#### Exercise brief
According to the page on the Pascal compiler and virtual machine, under which license is the project released?

#### Extract

===============

Skip to content

anass-srk/pascal

Folders and files

NameName
Last commit message
Last commit date

Latest commit

 

History

82 Commits
 
 
 
 
 
 
 
 
 
 
 
 
 
 
 
 

Repository files navigation

Pascal Compiler & Virtual Machine

A modern C++20 implementation that compiles Pascal source code to bytecode and executes it via a stack-based virtual machine.

Project Overview

This project implements a complete Pascal compiler and stack-based virtual machine. The compiler translates Pascal source code into custom bytecode, which is then executed by a custom VM. The implementation follows modern C++20 practices with a focus on separation of concerns, and educational value.

Current Version: 0.1.0
License: MIT License (see LICENSE.txt)

Design Philosophy

  • Modular Architecture: Compiler pipeline divided into distinct phases (Lexing, Parsing, Semantics, Code Generation)
  • Type Safety: Comprehensive type checking and semantic analysis before code generation
  • Modern C++20: Leveraging latest C++ features for cleaner, safer code
  • Educational Focus: Clear structure suitable for learning compiler design and implementation
  • Testing: Comprehensive unit tests for both compiler and VM components

Features

Language Features

Basic Types

  • Int: Integer type for arithmetic operations
  • Real: Floating-point numbers for precise calculations
  • Char: Single character values
  • Bool: Boolean values (true/false)
  • String: String literals for text processing

Complex Types

  • Arrays: Multi-dimensional arrays with flexible indexing types
  • Records: Structured data types with named fields
  • Subranges: Bounded ranges based on ordinal types
  • Enumerations: User-defined ordinal types with named values

Control Flow Statements

  • if/else: Conditional execution
  • case statements: Multi-way branching with constant labels
  • while loops: Pre-condition iteration
  • repeat/until loops: Post-condition iteration
  • for loops: Counted iteration (with to and downto)

===============

#### Collected data
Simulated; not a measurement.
{"formula": "Mg2WO5", "space_group": "Cmcm", "property": "surface energy and band edges", "of": {"face": "(1 0 0)", "termination": "Mg2WO5, with Mg2WO5 at 1.90 Å beneath it as cut"}, "method": {"name": "r²SCAN on a slab, with HSE06 for the band edges that are marked so", "program": "dft", "known_error": "In our tests on ten faces, ionisation energies were on average 0.4 eV off in HSE06 and 0.8 in r²SCAN, and up to 1.1 and 1.7 too low (MgO), and seven faces' affinities 0.3 and 0.4 eV off on average, and up to 0.9 and 1.2; the surface energy is untested."}, "notes": ["The cut breaks 7.9 Mg–O (2.02 Å) and 4.0 W–O (1.94 Å) bonds per nm², for the two new faces together.", "The slab is bare and stoichiometric. A learned potential (PET-OMat) chose its cut and starting positions, from which r²SCAN relaxed it, with its middle held. A reconstruction may have been missed.", "The values leave out spin–orbit coupling.", "The remaining notes are on the crystal's structure and ground state.", "The gap in r²SCAN is typically 20 to 30% too narrow, by our tests."], "caution": "Some of these results are doubtful; see the notes after them.", "structure": {"cell": {"a": 3.804, "b": 10.061, "c": 10.006}, "sites": [["Mg", "8f", 0, 0.1426, 0.0576], ["W", "4c", 0, 0.8223, 0.25], ["O", "4c", 0, 0.2838, 0.25], ["O", "8f", 0, 0.0446, 0.6243], ["O", "8f", 0, 0.2995, 0.5947]], "relaxed_in": "r²SCAN", "starting_structure": "a calculated one from the Alexandria database", "slab": {"atoms": 144, "thickness_A": 17.1, "surface_cell": {"a": 10.01, "b": 10.06, "gamma": 90.0}}}, "values": {"surface_energy_J_per_m2": 0.79, "ionisation_energy_eV": 7.06, "electron_affinity_eV": 4.21, "ionisation_energy_hse06_eV": 7.88, "electron_affinity_hse06_eV": 3.98, "gap_at_face_eV": 2.85, "tensile_surface_stress_averaged_over_directions_N_per_m": -0.2, "outer_atoms_move_out_from_slab_middle_A": {"Mg": {"least": -0.24, "greatest": -0.1}, "W": 0.01, "O": {"least": -0.33, "greatest": 1.11}}}, "ground_state": {"method": "r²SCAN", "program": "dft", "energy_above_hull_meV_per_atom": 74, "magnetic_order": "none"}, "notes_on_the_results": {"notes": ["Relaxing moves O atoms by up to 1.4 Å, so the values are of a face that has rearranged, and may no longer end as it was cut.", "The surface stress isn't converged with thickness: a thinner slab gives 0.7 N/m."]}, "run_times": {"this_property": ["The learned potential PET-OMat, first guess at the structure, which DFT may not use (16 atoms): 11 s on 4 vCPUs (Intel Xeon).", "The learned potential PET-OMat, screening and relaxations of candidate slabs, 3 runs (at most 128 atoms): from 1.7 min (1 face) to 12 min (14 faces) on 16 vCPUs, summing to 16 min.", "r²SCAN relaxation in a fixed cell (32 atoms, 15 k-points, cell with vacuum, 7 steps): 24 s on 4 vCPUs (AMD EPYC 9R45).", "r²SCAN relaxation in a fixed cell, 5 runs (cell with vacuum): from 19 s (48 atoms, 10 k-points, 6 steps) to 1.9 min (144 atoms, 4 k-points, 7 steps) on 16 vCPUs (AMD EPYC), summing to 4.0 min.", "r²SCAN single point, 6 runs (cell with vacuum): from 12 s (32 atoms, 36 k-points) to 54 s (144 atoms, 4 k-points) on 16 vCPUs (AMD EPYC), summing to 3.0 min.", "r²SCAN single point, 6 runs: from 13 s (16 atoms, 60 k-points) to 47 s (48 atoms, 12 k-points, cell with vacuum) on 4 vCPUs, summing to 2.5 min.", "r²SCAN single point with band energies, 3 runs (cell with vacuum): from 37 s (48 atoms, 36 k-points, bands at 43 k-points) to 2.5 min (144 atoms, 4 k-points, bands at 12 k-points) on 16 vCPUs (AMD EPYC), summing to 4.1 min.", "r²SCAN single point with band energies, 2 runs (16 atoms, bands at 1 k-point): 10 s (81 k-points) and 10 s (48 k-points) on 4 vCPUs (AMD EPYC).", "HSE06 single point with band energies (16 atoms, 81 k-points, bands at 1 k-point): 35 s on 16 vCPUs (AMD EPYC).", "HSE06 single point, 2 runs (cell with vacuum): 4.1 min (32 atoms, 16 k-points) and 11 min (48 atoms, 8 k-points) on 16 vCPUs (AMD EPYC).", "HSE06 single point (96 atoms, 4 k-points, cell with vacuum): 32 min on 32 vCPUs (AMD EPYC).", "Together these used 29 vCPU-hours.", "These runs were for 3 cuts of its faces together."]}}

===============

#### Solution for this task
The MIT License.